▸ **What is expected**:
List all the disciplines that the text on international relations theory names as ones whose study is emphasized in an attempt to develop better insights.

The descriptions below are from The IR Theory Web Site created by Mark Beavis of University of Southern Queensland, Australia. Entries are supplemented using sources from the Credo Reference and Gale Virtual Reference Library databases, with additional references to selected books and journal articles. To search for studies that utilize these theories and apply them within the context of IR research and practice, go here.
Third World Security Dilemma
Concept first proposed by Mohammed Ayoob (1995) who argued that the major threat that confronts security building in the Third World is presented as a lack of “adequate stateness.” The argument is that “Third World” states, as opposed to states in the “Western” world, are still busy with state-building. Therefore, they need to be given time and space to construct, “credible and legitimate political apparatuses with the capacity to provide order--in many respects the foremost social value--within the territories under their judicial control." This lack of “adequate stateness” prevents Third World states from “imposing a legitimate political order at home and from participating effectively in the international system.” Critics such as Bilgin and Morton (2002), point out several problems with this analysis. First, by way of taking the Western state as a finished project, Ayoob fails to push his argument to its logical conclusion and call for more comprehensive conception of security, cognizant of the character of the state as an “unfinished project.” Critics argue that state building in the Third World and elsewhere is an ongoing process, its identity in need of re-inscription, its sovereignty in need of reaffirmation by the recognition of other states and the symbolic acts of diplomacy. Furthermore, the problem with such an approach has less to do with an exaggerated focus on the state than a lack of analysis of the state. Finally, such policy recommendations almost always neglect the security concerns of those individual and collective identities that are marginalized by strong and weak states alike.
Ayoob, Mohammed. The Third World Security Predicament: State Making, Regional Conflict, and the International System. Boulder, CO: Lynne Rienner Publishers, 1995; Bilgin, Pinar and Adam David Morton. "Historicising Representations of 'Failed States': Beyond the Cold-War Annexation of the Social Sciences?" Third World Quarterly 23 (2002): 55-80.
An approach to international relations that emphasizes the studying of such disciplines as diplomatic history, international law, and philosophy in an attempt to develop better insights. Traditionalists tend to be skeptical of behavioralist approaches that are confined to strict scientific standards that include formal hypothesis testing and, usually, the use of statistical analysis.

▸ **Exercise data**:
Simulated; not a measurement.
{"formula": "Bi2Ti4O11", "space_group": "C2/c", "property": "orbital make-up of the electronic states", "method": {"name": "r²SCAN, with Löwdin's projections of the states", "program": "our DFT code", "known_error": "In our tests on 61 crystals, our DFT code and VASP agreed within 0.05 eV on a centre and 1 point on a share nine times in ten, but another choice of orbitals often changes a share by 10 to 60% of itself, and typically moves a centre by 0.1 eV, or by 0.3 for an early metal's d and 0.7 for a metal's p."}, "notes": ["Our DFT code projects the states on free atoms' orbitals, made orthogonal by Löwdin's method, and our own script averages over energy, so counts and shares are approximate.", "A shell's centre is the mean energy of the middle 80% of its filled states, over all its element's atoms, and its marks are the means around their 10% and 90% points. Its count includes its share of the bonds, so a formally empty shell has one too.", "What a shell has below the lowest energy that is counted, as in the 2s bands of N, O and F, is left out, so its count can be short.", "Energies are from the valence-band top, and states are counted down to −12 eV, or −17 for Bi 6s. A shell may have gaps between its marks, so its centre is a mean and needn't be a level. Weight in a distant band can pull a mark far out, and the centre too.", "The shares of the highest filled and the lowest empty state are means over any states that are degenerate with them. Those within 0.3 eV can differ, since a flatter band nearby can outweigh that state.", "The rest of the states lies in shells that aren't named, such as most elements' outer s, or in no orbital, as between the atoms. Most metals' empty p shells aren't projected on, so their neighbours' counts and shares take in part of that weight.", "These states are calculated without spin–orbit coupling, which would split Bi 6p."], "structure": {"cell": {"a": 14.671, "b": 3.805, "c": 15.003, "beta": 93}, "sites": [["Bi", "8f", 0.1788, 0.1714, 0.3198], ["Ti", "8f", 0.0522, 0.2506, 0.6403], ["Ti", "8f", 0.1464, 0.2601, 0.017], ["O", "4e", 0, 0.7722, 0.25], ["O", "8f", 0.054, 0.2497, 0.9253], ["O", "8f", 0.0786, 0.2519, 0.1285], ["O", "8f", 0.1376, 0.2469, 0.5345], ["O", "8f", 0.1839, 0.259, 0.7228], ["O", "8f", 0.2309, 0.2333, 0.9172]], "relaxed_in": "r²SCAN", "starting_structure": "a measured one from the Crystallography Open Database"}, "values": {"filled_shells": {"Bi 6s": {"electrons_per_atom": 1.7, "centre_eV": -8.13, "lower_mark_eV": -9.7, "upper_mark_eV": -1.2}, "Bi 6p": {"electrons_per_atom": 1.3, "centre_eV": -3.38, "lower_mark_eV": -4.9, "upper_mark_eV": -1.0}, "Ti 3d": {"electrons_per_atom": 1.9, "centre_eV": -3.42, "lower_mark_eV": -4.7, "upper_mark_eV": -1.6}, "O 2p": {"electrons_per_atom": 4.9, "centre_eV": -2.53, "lower_mark_eV": -4.5, "upper_mark_eV": -0.8}}, "shares_within_0.3_eV_of_the_valence_band_top_percent": {"O 2p": 90, "Bi 6s": 5, "Bi 6p": 3, "Ti 3d": 1, "the rest": 1}, "shares_within_0.3_eV_of_the_conduction_band_bottom_percent": {"Ti 3d": 92, "O 2p": 5, "Bi 6p": 2, "the rest": 1}, "shares_of_the_highest_filled_state_percent": {"O 2p": 90, "Bi 6s": 6, "Bi 6p": 3, "Ti 3d": 1, "the rest": 1}, "shares_of_the_lowest_empty_state_percent": {"Ti 3d": 95, "O 2p": 3, "Bi 6p": 2}}, "ground_state": {"method": "r²SCAN", "program": "our DFT code", "energy_above_hull_meV_per_atom": 0, "magnetic_order": "none"}, "notes_on_the_results": {"notes": ["The remaining notes are on the crystal's structure and ground state.", "Without spin–orbit coupling, a wide gap in r²SCAN of an oxide of Bi is typically within about 10% of the measured edge of absorption."]}, "run_times": {"this_property": ["Our DFT code, r²SCAN single point with density of states (34 atoms, 147 k-points, 900-point k-mesh for the density of states): 85 s on 16 vCPUs (AMD EPYC)."]}}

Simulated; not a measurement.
{"formula": "Li2ScNpSe4", "space_group": "P2/m", "property": "Bader charges", "method": {"name": "r²SCAN, with Bader's analysis of the density", "program": "our DFT code", "known_error": "In our tests on over 100 crystals, our DFT code's and VASP's mean charges of an element differed by 0.01 e in the median, and by about 0.3 e at most, in perchlorates, where our DFT code's match a calculation with all the electrons."}, "notes": ["A Bader charge is not an oxidation state: in a salt it's usually smaller, and in an alloy it also counts how the atoms share the space.", "Our own script averages the atoms' charges, and gives any maximum of the density on a bond between two like atoms of a non-metal or metalloid to those atoms.", "The values leave out spin–orbit coupling.", "The remaining notes are on the crystal's structure and ground state.", "A partly filled 5f shell has several states in r²SCAN, and a calculation can end in one that is up to 0.1 eV per atom above the lowest, with another gap and another ranking of the magnetic orders.", "The ground state's moments on neptunium are the spins alone, without the orbital moments that spin–orbit coupling brings. The real moments on neptunium, and their order, may be quite different, or they may vanish.", "r²SCAN puts the filled 5f levels of neptunium too high and the empty ones too low, so the real gap may be much wider than r²SCAN's.", "With spin–orbit coupling a gap in r²SCAN is usually too narrow, so it needn't be nearer the real one than the gap without.", "r²SCAN can choose the wrong magnetic order, or give one to a crystal that really has none."], "caution": "The crystal's structure or ground state is in some doubt; see the notes after the results.", "values": {"mean_charges_e": {"Li": 0.91, "Sc": 1.81, "Np": 1.77, "Se": -1.35}, "mean_basin_volumes_Å3": {"Li": 4.1, "Sc": 11.1, "Np": 21.2, "Se": 35.2}}, "structure": {"cell": {"a": 6.868, "b": 4.02, "c": 6.979, "beta": 109.71}, "sites": [["Li", "1a", 0, 0, 0], ["Li", "1f", 0, 0.5, 0.5], ["Sc", "1e", 0.5, 0.5, 0], ["Np", "1g", 0.5, 0, 0.5], ["Se", "2m", 0.2553, 0, 0.7672], ["Se", "2n", 0.2466, 0.5, 0.231]], "relaxed_in": "r²SCAN", "starting_structure": "a calculated one from the Alexandria database"}, "ground_state": {"method": "r²SCAN", "program": "our DFT code", "energy_above_hull_meV_per_atom": 28, "magnetic_order": "ferromagnetic", "kind_of_order_is_decided_in_this_method": false}, "notes_on_the_results": {"notes": ["The remaining notes are on the crystal's structure and ground state.", "The magnetic order is undecided, since the lowest states are too close to rank with confidence.", "The gap depends on the order: in r²SCAN and on the same k-points, another state, with opposed spins and no net moment, has a gap that is 0.15 eV wider."]}, "run_times": {"this_property": ["Our DFT code, r²SCAN single point with Bader charges (8 atoms, 240 k-points, spin-polarised): 59 s on 16 vCPUs (Intel Xeon)."]}}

▸ **Response to the task**:
Diplomatic history, international law, and philosophy.